Again... perspective, a i7 2600k HD3000 GPU is gonna be ~1/3 as powerfull, but the i7 2600k will cost ~3x as much. This isnt a problem, because most that buy these cpus probably do so because their cpu power, not the gpu intel put on them.
from reading the guy above, I think I understood what you mean now..
Could the apu chips be smacked onto a discrete grafics card...? hmmm.
But these are small cheap chips, Im guessing if they find a bad chip, they throw it in the bin, instead of trying to save it or make some other product to put a partly funktioning chip into.
I don't think he's talking about replacing discrete cards. He's kind alluding to the opposite: Turning the Fusion chip into a discrete video card, and keeping the CPU portion unused (since it's busted?)

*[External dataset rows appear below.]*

Relaxed structures from a DFT study of the reaction Al (adatom) + Sb (top layer) → Al (top layer) + Sb (adatom) (incorporation of an adatom) on clean Si(001)-2×1, with its top layer of Sb

They can include metastable forms, forms that only their symmetry keeps from distorting, and reference structures, such as a clean host or a free molecule. Many lattices were held, and may come from another functional. Learned potentials proposed many of the starting structures, and made any amorphous part.

A slab (1 Al, 32 H, 16 Sb and 96 Si atoms, net moment 1 μB), relaxed in r2SCAN+rVV10 with the first 64 atoms held:
145
Lattice="15.3748 0 0 0 15.3748 0 0 0 25" pbc="T T F"
H 1.922 0.789 6
H 5.766 0.789 6
H 9.609 0.789 6
H 13.453 0.789 6
H 1.922 3.055 6
H 5.766 3.055 6
H 9.609 3.055 6
H 13.453 3.055 6
H 1.922 4.633 6
H 5.766 4.633 6
H 9.609 4.633 6
H 13.453 4.633 6
H 1.922 6.899 6
H 5.766 6.899 6
H 9.609 6.899 6
H 13.453 6.899 6
H 1.922 8.476 6
H 5.766 8.476 6
H 9.609 8.476 6
H 13.453 8.476 6
H 1.922 10.742 6
H 5.766 10.742 6
H 9.609 10.742 6
H 13.453 10.742 6
H 1.922 12.32 6
H 5.766 12.32 6
H 9.609 12.32 6
H 13.453 12.32 6
H 1.922 14.586 6
H 5.766 14.586 6
H 9.609 14.586 6
H 13.453 14.586 6
Si 1.922 1.922 6.968
Si 5.766 1.922 6.968
Si 9.609 1.922 6.968
Si 13.453 1.922 6.968
Si 1.922 5.766 6.968
Si 5.766 5.766 6.968
Si 9.609 5.766 6.968
Si 13.453 5.766 6.968
Si 1.922 9.609 6.968
Si 5.766 9.609 6.968
Si 9.609 9.609 6.968
Si 13.453 9.609 6.968
Si 1.922 13.453 6.968
Si 5.766 13.453 6.968
Si 9.609 13.453 6.968
Si 13.453 13.453 6.968
Si 0 1.922 8.327
Si 3.844 1.922 8.327
Si 7.687 1.922 8.327
Si 11.531 1.922 8.327
Si 0 5.766 8.327
Si 3.844 5.766 8.327
Si 7.687 5.766 8.327
Si 11.531 5.766 8.327
Si 0 9.609 8.327
Si 3.844 9.609 8.327
Si 7.687 9.609 8.327
Si 11.531 9.609 8.327
Si 0 13.453 8.327
Si 3.844 13.453 8.327
Si 7.687 13.453 8.327
Si 11.531 13.453 8.327
Si 3.873 0 9.686
Si 7.658 0 9.685
Si 11.559 0 9.683
Si 15.348 0 9.683
Si 11.543 3.838 9.668
Si 15.364 3.837 9.668
Si 3.865 3.851 9.698
Si 7.667 3.851 9.699
Si 3.871 7.687 9.676
Si 7.662 7.687 9.677
Si 11.563 7.687 9.676
Si 15.344 7.687 9.676
Si 3.865 11.523 9.698
Si 7.667 11.523 9.699
Si 11.542 11.537 9.668
Si 15.365 11.537 9.669
Si 1.922 0 10.971
Si 9.609 0 10.97
Si 13.453 3.796 11.04
Si 1.911 3.867 10.998
Si 9.621 3.868 10.998
Si 1.917 7.686 10.962
Si 9.616 7.687 10.963
Si 1.912 11.506 10.999
Si 9.621 11.506 10.998
Si 13.453 11.578 11.04
Si 5.766 0 11.12
Si 13.453 0 11.11
Si 5.765 3.85 11.128
Si 5.766 7.687 11.095
Si 13.453 7.687 11.1
Si 5.766 11.525 11.128
Si 1.918 1.926 12.292
Si 9.612 1.927 12.29
Si 1.877 5.804 12.33
Si 9.657 5.805 12.33
Si 1.877 9.569 12.329
Si 9.656 9.57 12.33
Si 1.921 13.448 12.291
Si 9.613 13.448 12.289
Si 13.453 5.689 12.401
Si 13.452 9.685 12.401
Si 5.766 1.925 12.519
Si 13.452 1.922 12.496
Si 5.766 5.804 12.539
Si 5.765 9.57 12.539
Si 5.767 13.451 12.519
Si 13.454 13.453 12.496
Si 0.1 1.928 13.737
Si 3.73 1.927 13.745
Si 7.801 1.929 13.744
Si 11.429 1.929 13.736
Si 0 5.769 13.733
Si 11.53 5.769 13.734
Si 0 9.606 13.733
Si 11.53 9.605 13.733
Si 0.102 13.446 13.736
Si 3.732 13.446 13.746
Si 7.802 13.447 13.745
Si 11.43 13.445 13.735
Si 3.7 5.786 13.771
Si 7.832 5.787 13.772
Si 3.699 9.587 13.77
Si 7.831 9.589 13.773
Al 5.765 7.688 14.614
Sb 0.426 -0.001 15.427
Sb 3.383 0 15.435
Sb 8.149 0 15.433
Sb 11.104 0 15.426
Sb 3.376 3.847 15.444
Sb 8.158 3.848 15.447
Sb 0.417 3.856 15.429
Sb 11.118 3.857 15.43
Sb 11.959 7.687 15.414
Sb 14.948 7.688 15.413
Sb 0.418 11.517 15.429
Sb 3.377 11.525 15.443
Sb 8.16 11.529 15.447
Sb 11.119 11.518 15.428
Sb 3.318 7.686 15.531
Sb 8.211 7.688 15.532

A slab (1 Al, 32 H, 16 Sb and 96 Si atoms, net moment 1 μB), relaxed in r2SCAN+rVV10 with the first 64 atoms held:
145
Lattice="15.3748 0 0 0 15.3748 0 0 0 25" pbc="T T F"
H 1.922 0.789 6
H 5.766 0.789 6
H 9.609 0.789 6
H 13.453 0.789 6
H 1.922 3.055 6
H 5.766 3.055 6
H 9.609 3.055 6
H 13.453 3.055 6
H 1.922 4.633 6
H 5.766 4.633 6
H 9.609 4.633 6
H 13.453 4.633 6
H 1.922 6.899 6
H 5.766 6.899 6
H 9.609 6.899 6
H 13.453 6.899 6
H 1.922 8.476 6
H 5.766 8.476 6
H 9.609 8.476 6
H 13.453 8.476 6
H 1.922 10.742 6
H 5.766 10.742 6
H 9.609 10.742 6
H 13.453 10.742 6
H 1.922 12.32 6
H 5.766 12.32 6
H 9.609 12.32 6
H 13.453 12.32 6
H 1.922 14.586 6
H 5.766 14.586 6
H 9.609 14.586 6
H 13.453 14.586 6
Si 1.922 1.922 6.968
Si 5.766 1.922 6.968
Si 9.609 1.922 6.968
Si 13.453 1.922 6.968
Si 1.922 5.766 6.968
Si 5.766 5.766 6.968
Si 9.609 5.766 6.968
Si 13.453 5.766 6.968
Si 1.922 9.609 6.968
Si 5.766 9.609 6.968
Si 9.609 9.609 6.968
Si 13.453 9.609 6.968
Si 1.922 13.453 6.968
Si 5.766 13.453 6.968
Si 9.609 13.453 6.968
Si 13.453 13.453 6.968
Si 0 1.922 8.327
Si 3.844 1.922 8.327
Si 7.687 1.922 8.327
Si 11.531 1.922 8.327
Si 0 5.766 8.327
Si 3.844 5.766 8.327
Si 7.687 5.766 8.327
Si 11.531 5.766 8.327
Si 0 9.609 8.327
Si 3.844 9.609 8.327
Si 7.687 9.609 8.327
Si 11.531 9.609 8.327
Si 0 13.453 8.327
Si 3.844 13.453 8.327
Si 7.687 13.453 8.327
Si 11.531 13.453 8.327
Si 3.869 -0.001 9.687
Si 7.662 -0.001 9.686
Si 11.552 0 9.683
Si 15.354 0 9.682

"I don't think he's talking about replacing discrete cards. He's kind alluding to the opposite: Turning the Fusion chip into a discrete video card, and keeping the CPU portion unused (since it's busted?)"
Suppose AMD has an APU that has a bad CPU but good GPU. Is there any evidence/reasoning to suggest that they might build a videocard that uses only the GPU part of the APU or is this not possible at all?
Definitely plausible but the absolute yields of such a specific defect category like this are not going to be high enough to support the economics of actually formulating a business strategy and product lineup around the idea.
To give you an analogy that is proof of this you need look no further than the existing lineup of "fused" things.
When AMD integrated the memory controller you did not see them sell chips that had dead cpu's but good memory controllers as some new northbridge discrete memory controller, right?
And likewise when Intel first integrated the FPU back in 486 days, you didn't see them sell 486 DX-33 as stand-alone x87 FPU's when the integer CPU portion of the chip failed to function.
There are so many things that can kill a CPU/GPU, but only so few things that will solely kill just the CPU portion in a way that leaves the chip still binnable/sellable as a GPU. They might get 2 or 3 per wafer, not enough in total to actually create a product lineup from.
And likewise when Intel first integrated the FPU back in 486 days, you didn't see them sell 486 DX-33 as stand-alone x87 FPU's when the integer CPU portion of the chip failed to function.
Definitely plausible but the absolute yields of such a specific defect category like this are not going to be high enough to support the economics of actually formulating a business strategy and product lineup around the idea.
To give you an analogy that is proof of this you need look no further than the existing lineup of "fused" things.
When AMD integrated the memory controller you did not see them sell chips that had dead cpu's but good memory controllers as some new northbridge discrete memory controller, right?
And likewise when Intel first integrated the FPU back in 486 days, you didn't see them sell 486 DX-33 as stand-alone x87 FPU's when the integer CPU portion of the chip failed to function.
There are so many things that can kill a CPU/GPU, but only so few things that will solely kill just the CPU portion in a way that leaves the chip still binnable/sellable as a GPU. They might get 2 or 3 per wafer, not enough in total to actually create a product lineup from.